Part a) From the force balance, you know that ρsVsg = ρw(1/3)Vsg , so the solid (s) density is 1/3 that of water.
From the definition of density, you know that ρs = ms/Vs or that Vs = 3kg / ρs in m3.
From the equation of volume of a cylinder V= πr2h = (1/4)πd2h you can substitute d/5 for h and solve for d in meters which I leave to you.
Part b) I'm assuming that the course is calculus-based because the bouyancy force is not constant with depth submerged:
The change of energy going from the equilibrium position to the submerged position (The Min W required)
ΔE = Int(from 1/3 h to h) of (A(P(z)-Patm)dz) - ρVgΔz where z is the depth from the surface.
ΔE = Aρwg * Int(from h/3 to h) of (zdz) - msgz = (πd2/4)ρw g(z2/2) from h/3 to h - msg(2/3 h)
***ΔE = (πd2/4)ρwg(8h2/18) - msg(2/3 h) (BTW, use 1000 kg/m3 for density of water.)
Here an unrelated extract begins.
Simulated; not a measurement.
{"material": "TiNi on 4H-SiC(0001)", "family": "contacts to silicon carbide", "design": {"semiconductor": "4H-SiC", "face": "(0001)", "contact": "TiNi"}, "name": "TiNi on 4H-SiC(0001)", "semiconductor": "4H-SiC", "semiconductor_face": "(0001)", "contact": "TiNi", "contact_structure": "relaxed from COD 9010010", "contact_space_group": "P2_1/m", "spin": "none, so any magnetic order is left out", "terminating_element": null, "segregated_element": null, "method": "Periodic cells of alternating semiconductor and contact, each with two interfaces and its own orientation of the contact, which takes the strain. The learned potential PET-MAD chose each cell's endings and arrangement. Our DFT code then relaxed all but the semiconductor's middle in r²SCAN (PAW, 480 eV). A barrier joins r²SCAN's Fermi level to the bulk's HSE06 band edges through the electrostatic potential in that middle, with spin–orbit coupling in the valence edge. It is the named face's, and the interface energy is the mean of that face's and the opposite one's. The interface energy is against the bulk semiconductor and the strained contact, whose strain energy is the learned potential's, at the chemical potentials given, which are in the middle of any range that is left free, and against the pure element for any added atoms. That with no reservoir has each cell at the potentials that favour it least, of those that the two crystals allow. A relaxation has settled once its forces are under 0.12 eV/Å and the next step promises under 0.03 eV, or once they are under 0.35 eV/Å and two steps have gained under 0.03 eV.", "check_against_measurements": {"summary": "This method failed its comparison with measurements on such contacts. Against 8 published barriers of cleanly laid or reacted contacts on bare 6H-SiC, it was 0.39 eV off (root mean square), and 0.18 eV too high on average. Seven more, on oxygen-covered 3C-SiC, were 0.71 eV too low. Over all 15, the difference between two contacts was 0.51 eV off, which is worse than the 0.41 eV of predicting none, and had the right sign in only 12 of 23 pairs that differ by 0.2 eV or more. Most compounds, and interface energies, are unchecked. The calculated gaps are 0.11 to 0.14 eV under the measured ones in Hara's thesis (Kyoto University). So these values are this method's, and aren't known to be a real contact's.", "properties": {}}, "notes": ["on this polar face the barrier is rough, as the potential's slope in the semiconductor's middle is followed in a straight line to the face", "every interface is clean and at 0 K; the search lets the outer 3 to 4 Å of each crystal mix, which for a reactive metal can take up most or all of the contact, as that may be only 11 Å thick", "the search is short and can miss the lowest arrangement, and the barriers have no image lowering or band bending", "the k-mesh is shifted to leave out the zone's centre, so states at a band's very edge aren't sampled; a negative barrier means that the Fermi level lies in the band, and its size is rough", "VASP supplied the band edges' small steps from the k-mesh to the true extrema, and the spin–orbit shift", "the search could add or remove outer atoms, so the element that meets the contact needn't be the one that usually ends this face"], "caution": "Some of these results are doubtful; see the notes after them.", "electron_barrier_eV": 1.19, "hole_barrier_eV": 1.95, "hse06_band_gap_eV": 3.14, "interface_energy_J_per_m2": 1.06, "interface_energy_with_no_reservoir_J_per_m2": 1.45, "values_are": "means over the cells", "cells_without_a_result": 0, "barrier_standard_error_eV": 0.14, "barrier_standard_error_is": "from the 0.27 eV by which such a contact's cells usually scatter", "chemical_potentials_against_the_elements_eV": {"Si": -0.36, "C": -0.36, "Ti": -0.41, "Ni": -0.41}, "cells": [{"contact_face": "(10-1)", "contact_strains_percent": [0.5, -5.9], "area_angstrom2": 73.7, "formula": "C77Ni34Si72Ti41", 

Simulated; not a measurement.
{"formula": "Ca3WO6", "space_group": "R-3", "property": "doping limits", "method": {"name": "r²SCAN supercells of the charged native defects, at one k-point, corrected for their size, and set against HSE06's band edges", "program": "VASP 6.6.1, with our DFT code for the band edges and the permittivity, and pydefect 0.10.1 for the correction", "known_error": "Where two crystals' limits differed by 0.75 eV or more, the one with the lower value had reached the higher measured carrier density in 26 of 26 p-type pairs, mostly against three oxides, and 36 of 47 n-type ones, and in wide gaps the limits can be too hopeful by 0.7 eV or more."}, "notes": ["The limits are from vacancies of Ca, W and O; the vacancy of a whole WO₆ ion; interstitial Ca, W and O; the antisites O on Ca, O on W, Ca on O, W on O, W on Ca and Ca on W. Net charges are in brackets, with any spin. With its electrons paired, each is taken at its usual charges, or, if it has none, at growing charges of both signs, up to one that is too great for it, and beyond 4 only as far as its ions' full charges lead. Unpaired electrons are tried where one of those states has a level for them. A listed state needn't be the defect's stable one anywhere in the gap, and at a high charge may include carriers that the host traps beside it. No molecular ion was calculated as an interstitial. The supercell has 80 atoms, and its images lie 11.0 Å apart. There, at one mean-value k-point, away from Γ, VASP relaxed 97 defect structures with PBEsol, and then, with r²SCAN, each defect's best at each charge that it held. A relaxation stops, often at its first step in the second functional, once it is predicted to gain under 4 meV more in the first or 8 meV in the second, and that gain is counted. One that runs out of steps may have up to 50 meV left. The size correction (after Kumagai and Oba) uses a static permittivity of 12.3 to 14.2 by axis.", "A limit is the Fermi level at which the first of these native defects costs nothing, and says nothing of whether a dopant dissolves or is shallow.", "The remaining notes are on the crystal's structure and ground state.", "In a wide-gap oxide of Ti, V, Nb, Ta, Mo or W, the gap in r²SCAN is typically 0 to 15% below the measured edge of absorption, by our tests."], "caution": "Some of these results are doubtful; see the notes after them.", "structure": {"cell": {"a": 9.358, "c": 10.968}, "sites": [["Ca", "18f", 0.0415, 0.2697, 0.2057], ["W", "3a", 0, 0, 0], ["W", "3b", 0, 0, 0.5], ["O", "18f", 0.0261, 0.1773, 0.896], ["O", "18f", 0.0275, 0.1852, 0.4039]], "relaxed_in": "r²SCAN", "starting_structure": "a calculated one from the Alexandria database"}, "values": {"host_band_gap_eV": 4.88, "p_type_limit_above_valence_band_eV": 1.1, "n_type_limit_below_conduction_band_eV": -0.04, "growth_for_these_limits": "the best for each doping", "are_only_lower_bounds": true}, "ground_state": {"method": "r²SCAN", "program": "our DFT code", "energy_above_hull_meV_per_atom": 0, "magnetic_order": "none"}, "notes_on_the_results": {"notes": ["Aligned by the mean electrostatic potential, HSE06's valence-band top lies 0.71 eV below r²SCAN's, and its conduction-band bottom 0.45 eV above r²SCAN's, whose gap is 3.71 eV with the supercell's settings. These values leave out spin–orbit coupling, which narrows the ground state's gap by 0.07 eV. HSE06 can make a gap this wide too narrow, and both limits too hopeful. In our tests the limits were up to 0.7 eV too hopeful in main-group oxides and nitrides, and the gaps fell shortest in salts, while those of titanates and a tantalate were about right. The chemical potentials are bounded by the crystal's competing phases, calculated in our DFT code with r²SCAN at 0 K, and by O₂ at 1000 K and 1 bar, with free energies from CODATA and the NIST-JANAF tables. Any lower form of its own formula is ignored.", "p-type limit: 1.10 eV, counted from the valence-band top into the gap. With the Fermi level there, W on Ca (4+) costs nothing. This is in the growth that favours p-type doping most, with chemical potentials, counted from the elements at 0 K, of −5.34 eV for Ca, −8.06 eV for W and −1.10 eV for O, in equilibrium with O₂ gas at 1000 K and 1 bar and solid CaO from the Materials Project.", "In that growth, with the Fermi level at the valence-band top, the formation energies, in the order in which the donors would pin it, are −4.42 eV for W on Ca (4+), −2.20 eV for the O vacancy (2+), −1.54 eV for interstitial Ca (2+), −3.83 eV for interstitial W (6+), −1.63 eV for W on Ca (3+, spin 1/2), −2.17 eV for Ca on O (4+), −3.25 eV for W on O (8+), −1.98 eV for interstitial W (5+, spin 1/2), −2.55 eV for W on O (7+, spin 1/2), −1.16 eV for the WO₆ vacancy (6+), 0.08 eV for W on O (6+), 0.20 eV for the WO₆ vacancy (5+, spin 1/2), 0.31 eV for Ca on O (3+, spin 1/2), 2.21 eV for W on O (5+, spin 1/2), 4.52 eV for W on O (4+), 1.16 eV for the O vacancy (+, spin 1/2), 3.31 eV for O on Ca (2+), 3.46 eV for Ca on O (2+), 2.32 eV for interstitial Ca (+, spin 1/2), 7.52 eV for W on O (3+, spin 1/2), 6.66 eV for O on W (2+), 3.57 eV for O on Ca (+, spin 1/2), 10.91 eV for W on O (2+) and 7.86 eV for O on W (+, spin 1/2). For Ca on O (+) there is only a rough estimate from PBEsol, by which it would pin the Fermi level later. W on Ca (4+) has 6 O at 1.82 to 2.09 Å, where Ca had 6 O at 2.29 to 2.44 Å.", "n-type limit: −0.04 eV, counted from the conduction-band bottom into the gap, and so inside the band. Only with the Fermi level there would the Ca vacancy (2−) cost nothing. In a gap this wide, the error in that edge leaves it open whether n-type doping is hindered. This is in the growth that favours n-type doping most, with chemical potentials, counted from the elements at 0 K, of −2.65 eV for Ca, 0.00 eV for W and −3.79 eV for O, in equilibrium with elemental W and solid CaO from the Materials Project.", "In that growth, with the Fermi level at the conduction-band bottom, the formation energies, in the order in which the acceptors would pin it, are 0.08 eV for the Ca vacancy (2−), 1.69 eV for Ca on W (4−), 1.25 eV for interstitial O (2−), 2.53 eV for O on Ca (4−), 8.81 eV for O on W (8−), 3.49 eV for Ca on W (3−, spin 1/2), 3.55 eV for O on Ca (3−, spin 1/2), 7.91 eV for the W vacancy (6−), 8.61 eV for the W vacancy (5−, spin 1/2), 11.47 eV for O on W (6−), 4.66 eV for O on Ca (2−), 12.21 eV for O on W (5−, spin 1/2), 12.33 eV for O on W (4−), 3.15 eV for interstitial O (−, spin 1/2), 13.44 eV for O on W (3−, spin 1/2), 7.11 eV for W on O (−, spin 1/2), 7.32 eV for O on Ca (−, spin 1/2), 15.88 eV for O on W (2−) and 18.13 eV for O on W (−, spin 1/2). For a lower form of O on W (6−) and O on W (7−) there is only a rough estimate from PBEsol, by which each would pin the Fermi level later. Around the Ca vacancy (2−), its 6 nearest O (at first 2.29 to 2.44 Å away) move by 0.1 to 0.3 Å outwards.", "O on Ca (4+), O on Ca (3+) and O on W (4+) are left out, since each doesn't hold that charge here, and takes electrons from the valence band or from distant atoms. Ca on O (2−), Ca on O (−) and W on O (2−) are left out, since each doesn't hold that charge here, and gives electrons to the conduction band or to distant atoms. O on W (3+) is left out, since it gave no energy, so a limit may in truth lie deeper in the gap. Whether a defect holds a charge was tested only in PBEsol or r²SCAN, so a state that is left out might be held with the Fermi level between r²SCAN's band edge and HSE06's. The n-type limit lies beyond r²SCAN's own band edge, so such a state could pin the Fermi level sooner. One of the runs for Ca on O (2+) gave no usable energy, so a cheaper form may have been missed.", "A self-trapped electron in the perfect crystal, which isn't counted here, costs nothing with the Fermi level 0.63 eV below the conduction-band bottom, so by this method it pins the Fermi level there first."]}, "run_times": {"this_property": ["Our DFT code, r²SCAN single point (20 atoms, 54 k-points): 12 s on 4 vCPUs (AMD EPYC).", "Our DFT code, HSE06 single point with band energies (20 atoms, 3×3×3 k-mesh, bands at 2 k-points): 48 s on 16 vCPUs (AMD EPYC).", "Our DFT code, r²SCAN single point with band energies (20 atoms, 81 k-points, bands at 4 k-points): 12 s on 4 vCPUs (AMD EPYC).", "Our DFT code, r²SCAN DFPT Γ-point phonons, permittivity and Born charges with their ground state (20 atoms, 54 k-points, further k-points of its own for the field's response): 42 s on 16 vCPUs (AMD EPYC).", "pydefect, finite-size charge corrections, 140 runs: 2 to 5 s each on 4 vCPUs, summing to 5.8 min.", "Its runs, timed or not, include those on the perfect crystal, and any on an element, but not those behind its hull of competing phases."]}}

A way to do this without the integral is to realize that the value of a linearly changing force has an average equal to the average of the endpoints. This way the energy change due to work against the buoyant force will be FavgΔz or 1/2 (F(h) + F(h/3)) (2h/3) = (1/2)Aρwg(h+h/3)(2/3 h) = Aρwg(8h2/18) = Aρwg(4/9)h2
I guess easier still is multiplying F(2/3 h)(h-h/3). These all give the same answer for the integral term.
b) I will leave this to you. The work will be due to an increase in elevation - the average bouyant force times the difference in height.